By Staff -- Manufacturing Business Technology, 8/1/2006 6:00:00 AM

There's been some high-end shopping in the product life-cycle management (PLM) software market, but this time the activity centers around vendors buying each other.

Cambridge, Mass.-based Daratech, which closely follows the PLM market, notes that deals were especially high in the first quarter of the year, with mergers and acquisitions (M&A) aimed at creating greater economies of scale, broader reach, and new opportunities to cross sell.

According to Charles Foundyller, Daratech president, "Larger companies need growth to create stakeholder value, which can be done either through sales or acquisitions."

Here's a look at recent M&A activity—either in progress, or completed—in the PLM arena:

  • PTC will acquire Mathsoft, a move Daratech sees as strategic for PTC to attain greater breadth of product portfolio, access to new accounts, and the possible addition of an online store. Mathsoft's flagship Mathcad product authors and documents engineering calculations for users in discrete manufacturing and other markets.

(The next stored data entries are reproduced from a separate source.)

fcc NiH, r2SCAN lattice parameters and atomic positions by DFT (r2SCAN) -> ballistic conductance per area (across the (001) plane) 1.10 ×10¹⁵ S/m², ballistic conductance per area (across the (110) plane) 1.08 ×10¹⁵ S/m², ballistic conductance per area (across the (111) plane) 1.03 ×10¹⁵ S/m²
BaIn in Cmcm, r2SCAN structure, axes c < a < b by DFT (r2SCAN) -> ballistic conductance per area (across the (111) plane) 0.128 ×10¹⁵ S/m²
cubic Hf-Au-Al compound Hf3Au2Al in No. 227, r2SCAN lattice parameters and atomic positions by DFT-PBEsol -> ballistic conductance per area (across the (001) plane) 0.247 ×10¹⁵ S/m², ballistic conductance per area (across the (110) plane) 0.243 ×10¹⁵ S/m², ballistic conductance per area (across the (111) plane) 0.245 ×10¹⁵ S/m²
tetragonal strontium silver silicide (SrAg2Si2) in No. 139 by LAK (remark: not checked against measurements) -> ballistic conductance per area (across the (001) plane) 0.536 ×10¹⁵ S/m², ballistic conductance per area (across the (100) plane) 0.452 ×10¹⁵ S/m², ballistic conductance per area (across the (110) plane) 0.451 ×10¹⁵ S/m², ballistic conductance per area (across the (101) plane) 0.468 ×10¹⁵ S/m², ballistic conductance per area (across the (111) plane) 0.457 ×10¹⁵ S/m², ballistic conductance per area (mean over all planes) 0.485 ×10¹⁵ S/m²
orthorhombic scandium copper germanide (Sc3Cu4Ge4) in No. 71, crystal structure from r²SCAN, cell edges a, b, c in order of increasing length by r²SCAN + SOC -> ballistic conductance per area (across the (111) plane) 0.290 ×10¹⁵ S/m²
tetragonal Mg-Ru-Sn compound MgRuSn4 in No. 140, r2SCAN lattice parameters and atomic positions by DFT (r2SCAN) -> ballistic conductance per area (across the (001) plane) 0.240 ×10¹⁵ S/m², ballistic conductance per area (across the (100) plane) 0.106 ×10¹⁵ S/m², ballistic conductance per area (across the (110) plane) 0.115 ×10¹⁵ S/m², ballistic conductance per area (across the (101) plane) 0.169 ×10¹⁵ S/m², ballistic conductance per area (across the (111) plane) 0.156 ×10¹⁵ S/m²
fluorite-type PtIn2, r2SCAN lattice parameters and atomic positions by DFT-PBEsol -> ballistic conductance per area (across the (001) plane) 0.799 ×10¹⁵ S/m², ballistic conductance per area (across the (110) plane) 0.766 ×10¹⁵ S/m², ballistic conductance per area (across the (111) plane) 0.805 ×10¹⁵ S/m²
cubic Mg-Ag-In compound MgAg2In in No. 225 by DFT (r2SCAN) (remark: not checked against measurements; the lattice has imaginary phonons at 295 K in one or more functionals) -> ballistic conductance per area (across the (001) plane) 0.617 ×10¹⁵ S/m², ballistic conductance per area (across the (110) plane) 0.608 ×10¹⁵ S/m², ballistic conductance per area (across the (111) plane) 0.633 ×10¹⁵ S/m², ballistic conductance per area (mean over all planes) 0.618 ×10¹⁵ S/m²
tetragonal Ba-Sn compound Ba5Sn3 in No. 140, r2SCAN lattice parameters and atomic positions by DFT (r2SCAN) (remark: its Fermi surface is small, so slight doping could change this greatly) -> ballistic conductance per area (across the (001) plane) 0.0212 ×10¹⁵ S/m², ballistic conductance per area (across the (100) plane) 0.0452 ×10¹⁵ S/m², ballistic conductance per area (across the (110) plane) 0.0468 ×10¹⁵ S/m², ballistic conductance per area (across the (101) plane) 0.0426 ×10¹⁵ S/m², ballistic conductance per area (across the (111) plane) 0.0450 ×10¹⁵ S/m²
Li2Rh3B2 in Pbam, r2SCAN structure, axes c < a < b by LAK -> ballistic conductance per area (across the (001) plane) 0.388 ×10¹⁵ S/m², ballistic conductance per area (across the (100) plane) 0.323 ×10¹⁵ S/m², ballistic conductance per area (across the (010) plane) 0.289 ×10¹⁵ S/m², ballistic conductance per area (across the (110) plane) 0.311 ×10¹⁵ S/m², ballistic conductance per area (across the (101) plane) 0.367 ×10¹⁵ S/m², ballistic conductance per area (across the (011) plane) 0.375 ×10¹⁵ S/m²
tetragonal tantalum antimonide (Ta5Sb4) in No. 87, r2SCAN lattice parameters and atomic positions by r²SCAN + SOC -> ballistic conductance per area (across the (001) plane) 0.287 ×10¹⁵ S/m², ballistic conductance per area (across the (100) plane) 0.228 ×10¹⁵ S/m², ballistic conductance per area (across the (110) plane) 0.214 ×10¹⁵ S/m², ballistic conductance per area (across the (101) plane) 0.281 ×10¹⁵ S/m², ballistic conductance per area (across the (111) plane) 0.275 ×10¹⁵ S/m²
B33 ZrNi, r2SCAN-optimized geometry with lattice parameters a < c < b by DFT (r2SCAN) (remark: the lattice has imaginary phonons at 295 K in one or more functionals) -> ballistic conductance per area (across the (111) plane) 0.508 ×10¹⁵ S/m²
tetragonal calcium platinum arsenide (CaPtAs) in No. 109, r2SCAN lattice parameters and atomic positions by r²SCAN + SOC -> ballistic conductance per area (across the (001) plane) 0.169 ×10¹⁵ S/m², ballistic conductance per area (across the (100) plane) 0.320 ×10¹⁵ S/m², ballistic conductance per area (across the (110) plane) 0.365 ×10¹⁵ S/m², ballistic conductance per area (across the (101) plane) 0.320 ×10¹⁵ S/m², ballistic conductance per area (across the (111) plane) 0.365 ×10¹⁵ S/m²
HfMo2 in P63/mmc, r2SCAN structure by DFT-PBEsol -> ballistic conductance per area (across the (0001) plane) 0.423 ×10¹⁵ S/m², ballistic conductance per area (across the (10-10) plane) 0.513 ×10¹⁵ S/m², ballistic conductance per area (across the (11-20) plane) 0.519 ×10¹⁵ S/m², ballistic conductance per area (across the (10-11) plane) 0.521 ×10¹⁵ S/m²
orthorhombic Sc-Ni-Sn compound ScNiSn in No. 62, at the r2SCAN equilibrium geometry, lattice constants ordered b < a < c by LAK -> ballistic conductance per area (across the (111) plane) 0.451 ×10¹⁵ S/m²
hexagonal hafnium osmium germanide (HfOsGe) in No. 189, r2SCAN lattice parameters and atomic positions by LAK -> ballistic conductance per area (across the (0001) plane) 0.752 ×10¹⁵ S/m², ballistic conductance per area (across the (10-10) plane) 0.232 ×10¹⁵ S/m², ballistic conductance per area (across the (11-20) plane) 0.231 ×10¹⁵ S/m², ballistic conductance per area (across the (10-11) plane) 0.655 ×10¹⁵ S/m²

  • Adobe Systems bought French CAD data interoperability vendor TTF to extend its 3D visualization and collaboration capabilities for manufacturing and other markets. In addition to interoperability solutions, TTF offers data migration, training, software implementation, maintenance, and hotline support services.

  • Dassault Systemes advanced in its move to acquire MatrixOne, which is viewed a way for Dassault to broaden its reach in product data management. In June, Dassault also bought Dynasim AB, a simulation and modeling software vendor.

  • ANSYS will acquire Fluent, which offers computational fluid dynamics solutions. Daratech projects the combined entity "might be the largest pure-play CAE [computer-aided engineering] vendor in the market," going head to head with MSC Software. "Equally important, buyers will now have two large, diverse pure-play CAE vendors to choose from, each with a different market focus and product set."

  • Autodesk made its second purchase in two months, acquiring Constructware, a provider of collaborative technology solutions for the construction industry—seen as a "shrewd move" in aiding Autodesk's expansion in that market. In January, the deal to acquire Alias, a leading developer of 3D graphics technology with a heavy concentration in automotive, was completed for $197 million.

  • Keeping the buyers' market active in June, Agile Software made a bid for Prodika, a PLM tools vendor serving primarily the food & beverage market, for $27.5 million.

"On the PLM side, we now have four major players: UGS, Dassault, PTC, and Autodesk—all attacking segments of each others' markets," says Foundyller. As such, he adds, "None of the acquisitions were surprising. The acquisition of Fluent by ANSYS was a coup, however, as Fluent is the gold standard of computational fluid dynamics."

Similarly, Foundyller deems Dassault's earlier acquisition of Abacus as a coup, for it was the "gold standard of nonlinear analysis," he says.